In the USA, federal agencies must address exploited Windows flaws by 4 November amid the end of Windows 10 support.
In the October 2025 Patch Tuesday, Microsoft has addressed 183 security vulnerabilities, coinciding with the termination of standard support for Windows 10 — now limited to devices under the Extended Security Updates program.
The patches cover a range of issues: 165 rated Important, 17 Critical, and one Moderate. Elevation of privilege bugs dominate with 84 instances, followed by remote code execution (33), information disclosure (28), spoofing (14), denial-of-service (11), and security bypasses (11).
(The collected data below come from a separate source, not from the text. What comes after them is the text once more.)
- tetragonal CuBS₂(103)/orthorhombic GeSe(100) heterostructure: ML-r2SCAN+rVV10 with HSE06 band edges valence offset (film less substrate) -0.61 eV
- orthorhombic MgB₄(001)/cubic BeSe(110) heterostructure: ML-r2SCAN+rVV10 with HSE06 band edges valence offset (film less substrate) 1.92 eV
- tetragonal ZrO₂(101)/orthorhombic Cu₂HgSiS₄(110) heterostructure: ML-r2SCAN+rVV10 with HSE06 band edges valence offset (film less substrate) -2.72 eV
- tetragonal Ga₂AsP(001) [zincblende (100)]/tetragonal Bi₂O₂Se(101) heterostructure: ML-r2SCAN+rVV10 with HSE06 band edges valence offset (film less substrate) 1.04 eV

Learned estimates of DFT results:

La₂Ti₄O₁₁ (101̄0) surface (P31c), from the bulk band edges / ML-HSE / VBM depth below vacuum 7.43 eV
a-Ge–As–Se (25 at.% Ge, 15 at.% As and 60 at.% Se) / ML-r²SCAN (remark: a learned potential made the glass) / low-frequency dielectric constant 9.6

Surrogate-model predictions for real and hypothetical materials

an ML model of a dielectric-dependent hybrid with spin–orbit coupling predicts that the junction between PbTiO3 and PbHfO3 (substrate: NdGaO3(001)) (remark: this method failed a lab check) has a valence band discontinuity ΔE_v (positive if higher in PbTiO3) of 0.25 eV.

ML-r²SCAN+rVV10 with HSE06 band edges predicts that Sc(0001) on BaO(001) (rock salt structure) has an electron Schottky barrier of -0.14 eV.

ML-r²SCAN+rVV10 gives Ni(111)/Sr-terminated SrMoO3(001) (remark: this method failed a lab check) a separation work of 1.52 J/m^2.

ML-r2SCAN meta-GGA gives orthorhombic yttrium tin silicide Y15SnSi16 (Cmm2) a ΔH_f of -0.85 eV per atom.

Compound, Space group, Method, Bulk modulus [GPa]
Sc15Ti2Zn2Pt9, P-43m, ML-r²SCAN, 119
CaLaRh2Ag4, Amm2, ML-r²SCAN, 87
Mo4SiC2S, P-6m2, ML-r²SCAN, 227
VSSe4, P-1, ML-r2SCAN+rVV10, 19
ScTi2Ir2In3, Amm2, ML-r²SCAN, 130
Hf4Nb4B7P, Pmmm, ML-r²SCAN, 232
Ti2VSi6, C222, ML-r²SCAN, 163
Ni2VP9, P4/mmm, ML-r²SCAN, 127
CaPd2Si2, I4/mmm, ML-r²SCAN, 116
AgPt2Se4, Fd-3m, ML-r²SCAN, 88
SrPd2Ru5, Immm, ML-r²SCAN, 152
Ti2Mg3In2, R-3m, ML-r²SCAN, 63
RbCu2Pd2, I4/mmm, ML-r²SCAN, 48
Cu6ZnSi, P-6m2, ML-r²SCAN, 157
CaMg2Zn9Ga5Os2, P-4m2, ML-r²SCAN, 93
Ba2H2Se, P-3m1, ML-r2SCAN+rVV10, 36
TaNbCo, R3, ML-r²SCAN, 211
Cu2VO5, Pnnm, ML-r²SCAN, 55
BaLaAgTe2Se, P-1, ML-r2SCAN+rVV10, 39
YZrSb, I4/mmm, ML-r²SCAN, 83
AgHfTeO6, P-31c, ML-r²SCAN, 82
BaBi4Fe4TiO15, Cm, ML-r2SCAN+U, 85
Mg2ZnMnO5, Cmc21, ML-r2SCAN+U, 135
SrW6S8, R-3, ML-r²SCAN, 73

Eight are non-Microsoft CVEs. Separately, 25 Chromium-based flaws were fixed in Edge since September’s updates.
Two zero day vulnerabilities in Windows are under exploitation, both enabling attackers to gain higher privileges:
- CVE-2025-24990 (CVSS 7.8): Affects the Agere Modem Driver (ltmdm64.sys), a legacy component pre-installed on every Windows version from older editions up to Server 2025, even if unused. Experts highlight its risk due to universal presence, allowing low-privileged users to escalate to admin level. Microsoft plans to eliminate the driver instead of patching it.
- CVE-2025-59230 (CVSS 7.8): Targets the Remote Access Connection Manager (RasMan). This marks the first zero-day exploit in RasMan, though over 20 related issues have been patched since early 2022.
A third exploited flaw, CVE-2025-47827 (CVSS 4.6), involves a Secure Boot bypass in IGEL OS versions before 11. Disclosed publicly in June 2025, it requires physical access, potentially enabling rootkit deployment and credential theft in virtual desktop setups via “evil maid” attacks.
These vulnerabilities have been listed in CISA’s Known Exploited Vulnerabilities catalog, mandating federal agencies to patch by 4 November, 2025.
Other notable critical issues addressed
Flaws with top CVSS scores are CVE-2025-49708 (9.9) in Microsoft Graphics Component, permitting VM escapes from guest to host with SYSTEM privileges, compromising all VMs on a server; and CVE-2025-55315 (9.9) in ASP.NET, allowing authenticated users to evade controls by embedding malicious requests. The remainder are:
- CVE-2025-59287 (CVSS 9.8): Remote code execution in Windows Server Update Service (WSUS).
- CVE-2025-2884 (CVSS 5.3): Out-of-bounds read in TPM 2.0’s reference implementation.
- CVE-2025-59295 (CVSS 8.8): Remote code execution via malformed URLs in Windows parsing, which could overwrite data and redirect execution to attacker-controlled code.
Security researchers emphasize prioritizing these fixes, as exploits could undermine virtualization isolation or legacy components. Beyond Microsoft, various vendors have issued updates for their products in recent weeks to mitigate similar risks.